** Exercise requirements **
Which lines below hold the word "share"? Copy all of them.

** Records **
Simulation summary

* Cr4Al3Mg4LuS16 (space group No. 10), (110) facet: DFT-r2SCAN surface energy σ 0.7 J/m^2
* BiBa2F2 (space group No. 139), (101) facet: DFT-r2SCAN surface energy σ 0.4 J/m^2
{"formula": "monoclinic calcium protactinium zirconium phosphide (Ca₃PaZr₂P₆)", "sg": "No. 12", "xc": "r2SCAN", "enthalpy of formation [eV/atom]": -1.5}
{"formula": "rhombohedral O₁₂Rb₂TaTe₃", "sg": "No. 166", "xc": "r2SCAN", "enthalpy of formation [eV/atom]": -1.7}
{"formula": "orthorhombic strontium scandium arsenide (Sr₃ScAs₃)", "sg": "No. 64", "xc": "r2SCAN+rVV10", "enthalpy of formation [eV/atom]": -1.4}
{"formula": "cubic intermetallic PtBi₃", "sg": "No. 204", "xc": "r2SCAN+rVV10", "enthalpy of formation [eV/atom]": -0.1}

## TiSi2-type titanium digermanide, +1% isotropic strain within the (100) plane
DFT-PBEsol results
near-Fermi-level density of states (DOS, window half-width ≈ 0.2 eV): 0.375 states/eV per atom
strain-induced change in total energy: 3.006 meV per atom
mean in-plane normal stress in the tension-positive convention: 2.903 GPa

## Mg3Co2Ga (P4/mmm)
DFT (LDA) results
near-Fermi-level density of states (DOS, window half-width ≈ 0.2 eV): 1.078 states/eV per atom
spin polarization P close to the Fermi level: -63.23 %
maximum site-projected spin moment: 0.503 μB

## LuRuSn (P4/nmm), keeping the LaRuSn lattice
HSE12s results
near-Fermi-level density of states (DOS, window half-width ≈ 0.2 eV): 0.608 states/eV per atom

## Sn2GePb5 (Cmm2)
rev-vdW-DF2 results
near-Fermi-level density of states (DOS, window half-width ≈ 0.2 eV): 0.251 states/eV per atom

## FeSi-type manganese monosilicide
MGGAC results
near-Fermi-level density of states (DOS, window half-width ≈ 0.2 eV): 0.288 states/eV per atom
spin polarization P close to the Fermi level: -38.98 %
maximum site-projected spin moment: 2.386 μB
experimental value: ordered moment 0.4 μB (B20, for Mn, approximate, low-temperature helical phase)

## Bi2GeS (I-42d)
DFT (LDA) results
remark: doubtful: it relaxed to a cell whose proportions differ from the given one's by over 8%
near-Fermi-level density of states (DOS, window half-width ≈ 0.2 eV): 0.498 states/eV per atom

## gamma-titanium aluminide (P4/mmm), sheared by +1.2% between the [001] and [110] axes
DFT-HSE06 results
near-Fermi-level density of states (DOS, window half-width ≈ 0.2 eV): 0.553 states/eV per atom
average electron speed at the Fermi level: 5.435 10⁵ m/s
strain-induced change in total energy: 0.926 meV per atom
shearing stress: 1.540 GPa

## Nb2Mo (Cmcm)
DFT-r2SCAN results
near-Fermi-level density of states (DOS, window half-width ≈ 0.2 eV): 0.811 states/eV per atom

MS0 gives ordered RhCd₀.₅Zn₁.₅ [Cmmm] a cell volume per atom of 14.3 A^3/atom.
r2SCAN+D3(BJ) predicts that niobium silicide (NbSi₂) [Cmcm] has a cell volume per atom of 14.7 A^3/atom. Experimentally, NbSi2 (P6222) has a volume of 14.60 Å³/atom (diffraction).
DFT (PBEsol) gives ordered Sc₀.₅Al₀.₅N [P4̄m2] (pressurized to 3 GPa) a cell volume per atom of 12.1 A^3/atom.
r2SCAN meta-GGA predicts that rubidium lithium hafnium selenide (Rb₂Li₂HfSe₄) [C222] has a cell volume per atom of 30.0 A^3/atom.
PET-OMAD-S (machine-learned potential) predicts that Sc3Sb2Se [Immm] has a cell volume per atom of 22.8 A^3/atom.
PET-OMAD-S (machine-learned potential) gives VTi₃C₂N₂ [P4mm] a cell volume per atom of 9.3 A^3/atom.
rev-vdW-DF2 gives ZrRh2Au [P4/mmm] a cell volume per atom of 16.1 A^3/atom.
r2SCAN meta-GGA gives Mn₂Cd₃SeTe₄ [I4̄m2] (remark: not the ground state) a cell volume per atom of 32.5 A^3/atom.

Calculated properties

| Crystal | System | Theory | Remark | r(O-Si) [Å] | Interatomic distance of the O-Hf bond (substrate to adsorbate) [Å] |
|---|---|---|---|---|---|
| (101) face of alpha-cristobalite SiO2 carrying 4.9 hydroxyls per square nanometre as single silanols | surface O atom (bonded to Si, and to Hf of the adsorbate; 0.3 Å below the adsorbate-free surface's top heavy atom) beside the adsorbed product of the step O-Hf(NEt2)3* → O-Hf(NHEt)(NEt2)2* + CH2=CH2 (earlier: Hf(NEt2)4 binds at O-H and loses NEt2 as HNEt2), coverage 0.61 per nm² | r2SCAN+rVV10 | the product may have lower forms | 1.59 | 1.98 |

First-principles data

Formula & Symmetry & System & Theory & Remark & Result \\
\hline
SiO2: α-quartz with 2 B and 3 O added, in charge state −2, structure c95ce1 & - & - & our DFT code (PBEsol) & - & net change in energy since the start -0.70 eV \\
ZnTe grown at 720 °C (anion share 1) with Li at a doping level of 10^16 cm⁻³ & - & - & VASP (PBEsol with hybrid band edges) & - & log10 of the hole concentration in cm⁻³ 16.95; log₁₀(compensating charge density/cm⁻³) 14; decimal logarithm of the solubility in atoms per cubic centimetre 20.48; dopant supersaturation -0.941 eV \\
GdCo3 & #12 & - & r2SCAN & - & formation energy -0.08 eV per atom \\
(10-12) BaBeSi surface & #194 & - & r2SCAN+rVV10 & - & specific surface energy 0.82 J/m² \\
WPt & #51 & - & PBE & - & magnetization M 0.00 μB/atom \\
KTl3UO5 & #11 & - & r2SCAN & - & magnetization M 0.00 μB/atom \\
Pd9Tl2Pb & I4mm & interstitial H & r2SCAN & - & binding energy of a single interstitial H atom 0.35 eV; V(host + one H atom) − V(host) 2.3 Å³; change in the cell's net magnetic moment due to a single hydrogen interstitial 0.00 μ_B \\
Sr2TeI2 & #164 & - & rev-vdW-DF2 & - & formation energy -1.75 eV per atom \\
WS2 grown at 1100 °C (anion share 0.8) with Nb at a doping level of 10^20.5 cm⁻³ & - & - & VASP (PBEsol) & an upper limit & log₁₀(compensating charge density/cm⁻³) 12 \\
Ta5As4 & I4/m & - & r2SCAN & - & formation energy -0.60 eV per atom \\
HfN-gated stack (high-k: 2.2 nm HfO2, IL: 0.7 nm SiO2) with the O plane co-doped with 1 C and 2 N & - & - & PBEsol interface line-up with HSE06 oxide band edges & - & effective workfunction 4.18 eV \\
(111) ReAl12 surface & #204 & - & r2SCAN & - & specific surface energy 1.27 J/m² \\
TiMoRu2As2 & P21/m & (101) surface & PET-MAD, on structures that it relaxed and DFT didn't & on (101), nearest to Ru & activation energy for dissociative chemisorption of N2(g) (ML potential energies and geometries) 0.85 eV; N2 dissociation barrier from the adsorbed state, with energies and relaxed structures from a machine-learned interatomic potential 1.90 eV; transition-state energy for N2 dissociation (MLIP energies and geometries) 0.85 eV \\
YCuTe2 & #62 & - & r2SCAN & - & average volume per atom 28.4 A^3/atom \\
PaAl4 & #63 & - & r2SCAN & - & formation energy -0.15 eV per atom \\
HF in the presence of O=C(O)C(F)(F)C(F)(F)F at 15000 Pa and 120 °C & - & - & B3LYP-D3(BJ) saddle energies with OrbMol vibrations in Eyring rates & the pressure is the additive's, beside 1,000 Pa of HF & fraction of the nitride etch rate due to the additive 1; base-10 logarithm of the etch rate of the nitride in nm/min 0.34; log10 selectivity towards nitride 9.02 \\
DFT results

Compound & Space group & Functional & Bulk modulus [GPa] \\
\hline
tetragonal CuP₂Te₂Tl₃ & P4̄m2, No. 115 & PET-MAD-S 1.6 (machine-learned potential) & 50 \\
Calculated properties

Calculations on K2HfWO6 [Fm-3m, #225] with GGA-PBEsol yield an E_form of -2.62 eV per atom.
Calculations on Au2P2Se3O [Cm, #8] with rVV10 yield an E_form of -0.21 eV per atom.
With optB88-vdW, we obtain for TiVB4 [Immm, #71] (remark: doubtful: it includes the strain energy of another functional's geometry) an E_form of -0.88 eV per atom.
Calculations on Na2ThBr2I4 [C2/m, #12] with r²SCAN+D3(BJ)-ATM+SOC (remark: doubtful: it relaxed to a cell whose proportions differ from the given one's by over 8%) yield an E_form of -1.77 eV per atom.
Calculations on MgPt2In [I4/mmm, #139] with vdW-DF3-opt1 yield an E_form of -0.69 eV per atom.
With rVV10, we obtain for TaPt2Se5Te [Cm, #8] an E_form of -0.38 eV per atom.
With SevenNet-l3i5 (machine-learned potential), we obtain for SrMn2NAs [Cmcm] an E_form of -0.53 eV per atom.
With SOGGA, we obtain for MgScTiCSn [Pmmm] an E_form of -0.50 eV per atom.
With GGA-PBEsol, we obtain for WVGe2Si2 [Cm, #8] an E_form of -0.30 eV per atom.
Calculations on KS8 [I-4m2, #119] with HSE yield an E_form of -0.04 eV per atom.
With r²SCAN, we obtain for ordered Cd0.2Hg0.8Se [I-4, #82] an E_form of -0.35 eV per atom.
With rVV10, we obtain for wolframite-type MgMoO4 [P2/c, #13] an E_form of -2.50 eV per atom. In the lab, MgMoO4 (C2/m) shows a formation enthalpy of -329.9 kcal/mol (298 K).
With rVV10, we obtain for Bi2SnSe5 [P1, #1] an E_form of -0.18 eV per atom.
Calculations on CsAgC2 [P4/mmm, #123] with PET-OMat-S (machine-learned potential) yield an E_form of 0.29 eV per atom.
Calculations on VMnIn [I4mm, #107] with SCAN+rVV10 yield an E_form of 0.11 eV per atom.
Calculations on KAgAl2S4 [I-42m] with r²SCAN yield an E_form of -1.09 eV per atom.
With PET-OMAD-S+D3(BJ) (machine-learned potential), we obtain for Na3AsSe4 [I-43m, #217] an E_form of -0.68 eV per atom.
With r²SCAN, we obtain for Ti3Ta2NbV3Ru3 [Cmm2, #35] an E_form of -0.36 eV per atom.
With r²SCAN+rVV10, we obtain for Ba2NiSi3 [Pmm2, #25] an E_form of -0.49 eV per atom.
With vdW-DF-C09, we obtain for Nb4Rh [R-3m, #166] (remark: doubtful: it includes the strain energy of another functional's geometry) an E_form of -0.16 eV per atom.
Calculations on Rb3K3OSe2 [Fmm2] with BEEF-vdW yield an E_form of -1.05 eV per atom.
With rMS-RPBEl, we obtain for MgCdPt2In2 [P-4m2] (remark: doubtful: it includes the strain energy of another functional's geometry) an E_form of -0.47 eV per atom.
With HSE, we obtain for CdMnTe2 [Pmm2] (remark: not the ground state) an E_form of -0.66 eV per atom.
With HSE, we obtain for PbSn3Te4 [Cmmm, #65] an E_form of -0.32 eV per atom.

** Written response **
ZnTe grown at 720 °C (anion share 1) with Li at a doping level of 10^16 cm⁻³ & - & - & VASP (PBEsol with hybrid band edges) & - & log10 of the hole concentration in cm⁻³ 16.95; log₁₀(compensating charge density/cm⁻³) 14; decimal logarithm of the solubility in atoms per cubic centimetre 20.48; dopant supersaturation -0.941 eV \\
WS2 grown at 1100 °C (anion share 0.8) with Nb at a doping level of 10^20.5 cm⁻³ & - & - & VASP (PBEsol) & an upper limit & log₁₀(compensating charge density/cm⁻³) 12 \\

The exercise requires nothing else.